Section 8.6.3 of the Quake specs (above) show in some detail how the initial quake connection works.
Code: Select all
Server sends a big message that contains:
- the server banner "VERSION 1.01 SERVER (21456 CRC)"
- a server info message (code 0x0B) with map name, and precached models and sounds
- an indication that client should move to PRESPAWN state.
Client sends a No Operation (code 0x01)
Client sends a console command (code 0x04) "prespawn", indicating prespawn is finished.
Server sends a big message that contains order to spawn static sounds and static entities
- For all the static entities described in the .BSP file,
One "Spawn Static entity" order, and possibly a Static Sound order.
Client sends a player information message:
- console order "name PLAYER\n" (where PLAYER is the player name)
- console order "color 0 0\n" (shirt and pants colors)
- console order "spawn " to indicate the client is ready to play.
Server sends a big message:
- For each possible player in the game (including those not connected):
a set of orders UPDATE NAME, UPDATE FRAGS, UPDATE COLORS
- For each of the 64 light style:
a SET LIGHT STYLE message.
- an UPDATE STATE message for total and found monsters and secrets
- a SET ANGLE order, to orient the player's view
- a CLIENT DATA order, fix the status bar display
- an order to move to Start 3d Rendering state.
- a last update NAMe, FRAGS, and COLORS, for the client.
Client sends a console message "begin".
After I send the 'begin' packet, the connection is accepted (in full) by the server and I start receiving the expected server packets. The server displays the connection being accepted as well.

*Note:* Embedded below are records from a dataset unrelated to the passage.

Computed values

a-InGaZnO4 (cooling rate 3 K/ps), O atom (bonded to 2 In and 1 Zn; 3.36 Å from the defect) at an O vacancy (charge +2; the missing O was bonded to 1 In and 2 Ga; nearest metals Ga at 2.4 Å, Zn at 2.7 Å, Ga at 2.7 Å, In at 2.8 Å and Zn at 2.8 Å); HSE06 on r2SCAN geometries (remark: such values missed their lab check; a learned potential made the glass); quadrupole coupling C_Q of ¹⁷O: 5.21 MHz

Simulation summary

Hf3Sr2O8 (space group C2/m, no. 12) | r2SCAN meta-GGA (remark: without LO-TO splitting) | highest optical phonon frequency at Γ: 662 cm⁻¹
SrLaAl3O7 (space group Cmm2), (201) surface | r2SCAN meta-GGA (remark: may be polar) | surface energy σ: 1.50 J/m^2
Sr2CuTeO6 (space group I4/m) | r2SCAN+rVV10 | electron DOS mass: 2.23 m₀ | DOS effective mass md* for holes: 1.27 m₀ | minimum CB to CB+1 separation ΔE_min around the CBM: 3.71 eV | lightest principal electron mass: 1.24 m₀ | electron effective mass in the heaviest direction: 2.98 m₀ | energy of the lowest opposite-spin conduction state above the conduction band minimum: 1.42 eV
Zr4GeN2 (space group Cmcm, no. 63) | r2SCAN meta-GGA | magnetic moment: 0.00 μB per atom
Hg2Pd3Ba (space group P6/mmm, no. 191) | r2SCAN meta-GGA | shear elastic modulus: 37 GPa | tensile modulus: 98 GPa
Rb3Y(BO3)2 (space group Pnnm) | an optimally tuned hybrid (PBE-based) | tuned fraction of short-range exact exchange: 32.0 % | position variance ⟨r²⟩ − ⟨r⟩² of the tuning Wannier function: 2.24 Å²
orthorhombic plumbous oxide, Rb atom occupying a Pb lattice site | r2SCAN+rVV10, against HSE06's band edges | EA − EV: 0.56 eV | min(ET − EV, EC − ET) for the deepest defect level: 0.56 eV
HgAg2SiTeS3 (space group Cm, no. 8), (010) slab | the study of adsorption in HSE06+D4 (starting from r2SCAN+rVV10's structures) | CO adsorption energy (HSE06+D4): -0.46 eV
Au2SiO3 (space group P212121) | r2SCAN meta-GGA | cell volume per atom: 14.3 Å3/atom
SnSc2Sb (space group Cmcm, no. 63) | r2SCAN meta-GGA | E_f: -0.89 eV per atom
BiScSe3 (space group Pnma) | HSE06 hybrid DFT | calculated lowest direct bandgap: 1.82 eV | calculated band gap in the presence of spin-orbit coupling: 1.32 eV
Ba3Ge2Se7 (space group P21/c, no. 14), (10-2) slab | r2SCAN+rVV10 | surface energy σ: 0.49 J/m^2
Ta2HfSc3N6 (space group Cmcm, no. 63), neutral N vacancy | r2SCAN meta-GGA | total magnetic moment difference (cell with one vacancy minus perfect cell): 0.00 Bohr magnetons
CdZn4S5 (space group P3m1), (11-20) surface | HSE06, as a correction to r2SCAN+rVV10 | HSE06 ionization potential of the most stable surface: 6.31 eV | HSE06 electron affinity: 3.65 eV
ordered ZnTe0.8Se0.2 (space group P3m1, no. 156), Sb atom occupying a Te lattice site | r2SCAN+rVV10, against HSE06's band edges (remark: with a trapped carrier that spread in a larger cell) | min(ET − EV, EC − ET) for the deepest defect level: 0.74 eV | EA − EV: 0.74 eV
α-Ga4GeO8 (space group C2/m, no. 12) | r2SCAN meta-GGA | magnetic moment: 0.00 μB per atom
B2 CoTi | r2SCAN meta-GGA | elongation of the Wulff shape: 1 | ECS flatness: 1 | weighted surface energy of the Wulff shape: 2.345 J/m^2 | energy of formation of a 5 nm nanocrystal: -0.155 eV per atom | sphericity of the equilibrium crystal shape: 0.93
NbTiBiO6 (space group Pna21, no. 33) | r2SCAN+U | bulk modulus B0: 135 GPa
dialuminum triselenide (Al2Se3) (space group P-3m1, no. 164) | HSE06 hybrid DFT | calculated lowest direct bandgap: 1.90 eV [observed: Al2Se3 (wurtzite, P63mc): band gap 3.1 eV (298 K)]
Zr3GeO (space group Cmcm) | r2SCAN+rVV10 | magnetic moment: 0.00 μB per atom
NiTi2Si2 (space group C2/m, no. 12) | r2SCAN meta-GGA | cell volume per atom: 13.8 Å3/atom
Fe4Ir (space group I4/m) | r2SCAN meta-GGA | magnetic moment: 2.40 μB per atom
Sc2Ni3P4 (space group P-4m2), (104) surface, no spin | r2SCAN meta-GGA | surface energy σ: 1.29 J/m^2
MoCa2O5 (space group P1, no. 1) | HSE06 hybrid DFT | magnetic moment: 0.00 μB per atom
Calculated properties

Task: estimate the MACE-MPA-0 (machine-learned potential) result for HfTiAg10 (space group I4/mmm) (+1% uniaxial strain along [001]).
Answer: elastic strain energy 0.197 meV atom⁻¹ and applied uniaxial stress (σ > 0 for tension) 0.349 GPa

Q: What does r2SCAN+D3(BJ) give for GeAsSe (space group Pnna) (+1.5% biaxial strain in the (001) plane)?
A: The elastic strain energy is 3.308 meV atom⁻¹ and the mean in-plane stress (negative in compression) is 1.391 GPa.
Calculated properties

At the DFT (r2SCAN) level, BaAlSi [P-6m2] shows a reflectance (450 nm) of 34 %, a reflectance (550 nm) of 36 %, a reflectance (633 nm) of 37 % and a reflectance (650 nm) of 36 %.
According to DFT (r2SCAN), La₆IrGa₂ [Amm2] has a states at the Fermi level per eV per atom of its element (La 5d) of 0.74, a states at the Fermi level per eV per atom of its element (La 4f) of 0.084, a states at the Fermi level per eV per atom of its element (Ir 5d) of 0.27, a states at the Fermi level per eV per atom of its element (Ga 4s) of 0.012 and a states at the Fermi level per eV per atom of its element (Ga 4p) of 0.40.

Calculated properties

[DFT (r2SCAN)] LuAG (Al5Lu3O12), Ti(Lu), 1/12 substitution: substitutional energy = 2.83 eV
[DFT (PBEsol)] Mo3Ta2Ti (P4/mmm), (110) facet, 4.5 Å thick layer: WF = 4.63 eV
[vdW-DF2] Ga3PdRh2Sc3 (P-62m) (remark: doubtful): DOS near EF (about ±0.2 eV) = 0.678 states/eV per atom
[DFT (r2SCAN)] HgIn4Te3 (P2/c), (110) facet, 11.1 Å thick layer: DOS near EF (about ±0.2 eV) = 0.260 states/eV per atom
[DFT-LDA] Pt2HfS3Se3, Te(S) (site 2 of 3) in a sheet, 1/9 substitution: IP = 5.55 eV
[DFT (r2SCAN)] Mg3Sc4Rh (P4/mmm), (110) surface, 4.6 Å film: DOS near EF (about ±0.2 eV) = 0.904 states/eV per atom, largest on-site spin moment = 0.033 μB
[DFT (r2SCAN)] In3Pd4 (R-3), Al(In), 1/12 substitution: substitutional energy = -0.60 eV
[DFT-LDA] Sc3Ir2CoSn3 (P-62m), neutral Sn-on-Ir antisite, 27-atom cell (remark: doubtful): DOS near EF (about ±0.4 eV) = 0.360 states/eV per atom
[DFT (r2SCAN)] Cu2Pt3Co (Pmm2): DOS near EF (about ±0.2 eV) = 0.791 states/eV per atom, spin polarization ratio near the Fermi energy = -32.91 %, largest on-site spin moment = 2.179 μB
[DFT (r2SCAN)] Mn6MoTi5, (001)-cut slab, ≈12-Å-thick layer, film plane {110} in the underlying cubic frame, outermost Ti exchanged for Zr (remark: doubtful): DOS near EF (about ±0.2 eV) = 0.576 states/eV per atom, spin polarization ratio near the Fermi energy = -44.85 %, largest on-site spin moment = 2.879 μB
[DFT (r2SCAN)] HfTiPd4Al2 (P-6m2), (11-20) surface, 4.2 Å film: surface energy γ = 1.79 J/m^2
[DFT (PBEsol)] GaTi5Si2 (I4/mcm), neutral V(Si), 32-atom supercell: DOS near EF (about ±0.4 eV) = 1.138 states/eV per atom
[MACE-MPA-0 (machine-learned potential)] IrCuGeS4 (Imma), neutral V(S) (next to 1 Cu, 1 Ge and 2 Ir), 28-atom supercell, referenced to the pure elements: defect formation enthalpy ΔHf = 2.21 eV
[PET-OMat-S (machine-learned potential)] PdFe4Hf5 (P4/mmm): V/N = 16.0 Å3/atom
[r2SCAN+D3(BJ)] ZrSnS2Te2 (Pm), sheet, 3 layers: average nearest-neighbor distance = 2.662 Å, thickness t measured between outermost atomic centres = 16.21 Å, mean spacing of neighbouring layers = 6.470 Å
[SevenNet-l3i5 (machine-learned potential)] K2HfF6 (P-62m): arithmetic mean of the Voigt and Reuss shear moduli = 23.04 GPa, VRH-averaged elastic modulus E = 59.85 GPa, elastic modulus C11 = 87.00 GPa, elastic modulus C12 = 40.83 GPa, elastic modulus C13 = 17.62 GPa, elastic modulus C33 = 119.9 GPa
[r2SCAN+D3(BJ)] W3TaS2Se6 (Pm), I(Se) (site 5 of 6), 1/12 substitution: cell length a = 5.745 Å, b = 3.315 Å, cell parameter along the c axis = 12.74 Å, average distance from the impurity site to the 3 nearest atoms = 2.758 Å, atomic volume change ΔΩ/Ω0 = 0.294 %
[DFT (r2SCAN)] Ir3Co4 (I4/mmm): cell length a = 2.736 Å, cell parameter along the c axis = 23.37 Å, density = 15.43 g/cm³, average nearest-neighbor distance = 2.489 Å, mean nearest-neighbour (NN) distance of iridium for a coordination number of 12 = 2.668 Å
[TASK] HfSeH2 (R-3m), neutral V(Hf), 32-atom supercell (remark: doubtful: the moment doesn't fit the electron count, so bands are partly filled on this k-mesh): cell spin magnetic moment = 0.872 μB, largest on-site spin moment = 0.425 μB
[DFT-LDA] Nb5Ta3N8 (P3m1), O(N) (site 6 of 8), 12.5% O substitution: DOS near EF (about ±0.4 eV) = 0.220 states/eV per atom
[r2SCAN+rVV10] Pb2CdO2I2 (C2/m), sheet, 1 layer: conduction-band effective mass = 0.40 m_e
[DFT (r2SCAN)] Al8Mn4La (C2/m), Pb(Al) (10-fold site), 1/16 substitution (remark: not the ground state): DOS near EF (about ±0.4 eV) = 0.522 states/eV per atom, spin polarization ratio near the Fermi energy = -36.69 %, cell spin magnetic moment = 23.34 μB, largest on-site spin moment = 3.221 μB
[PET-OMat-S (machine-learned potential)] L12 SnPt3 (Pm-3m), Mo(Sn), 1/8 substitution: substitutional energy = 0.89 eV
[DFT (r2SCAN)] MoTaO4 (Cmmm), (100) facet, 6.9 Å thick layer: average nearest-neighbor distance = 1.953 Å, height difference between the highest and lowest nuclei in the film = 6.533 Å, minimum interatomic distance = 1.883 Å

However, at around the 30 second mark, the server drops the connection with a 'no reply from playername'. My bot sends an acknowledgement packet for every reliable (0x01 and 0x09) packet. It seems to be sending this information correctly. Unreliable packets (0x10 are not acknowledged. Apparently the server is not getting a packet that it is expecting - I know that there is a net_messagetimeout on the server, so I've tried sending game keepalive packets at various intervals to no avail.
When I examine the wireshark captures, the real quake client starts sending a flood of unreliable (0x10) packets with the client movement orders (0x03) regardless of whether movement is actually made or not.
My question is this:
What kind of packets is the server requiring of the client and how often should they be sent? Do I need to duplicate these unreliable client movement orders (even if I do not want the bot to actually move)? That is to say, send the server client movement orders with the exact same coordinates over and over for the server to keep my connection alive? If that's not the case, what am I missing?
Secondary: Can someone point me to some documentation on the character mappings in quake so that I can better parse the server messages. At this point, my bot can parse the message 'header' to determine what kind of packet is being received, but it cannot read the entirety of the message itself. For example, I can distinguish between all the main packet types but not read the rest of the message.
Let me know what you guys think. Thanks!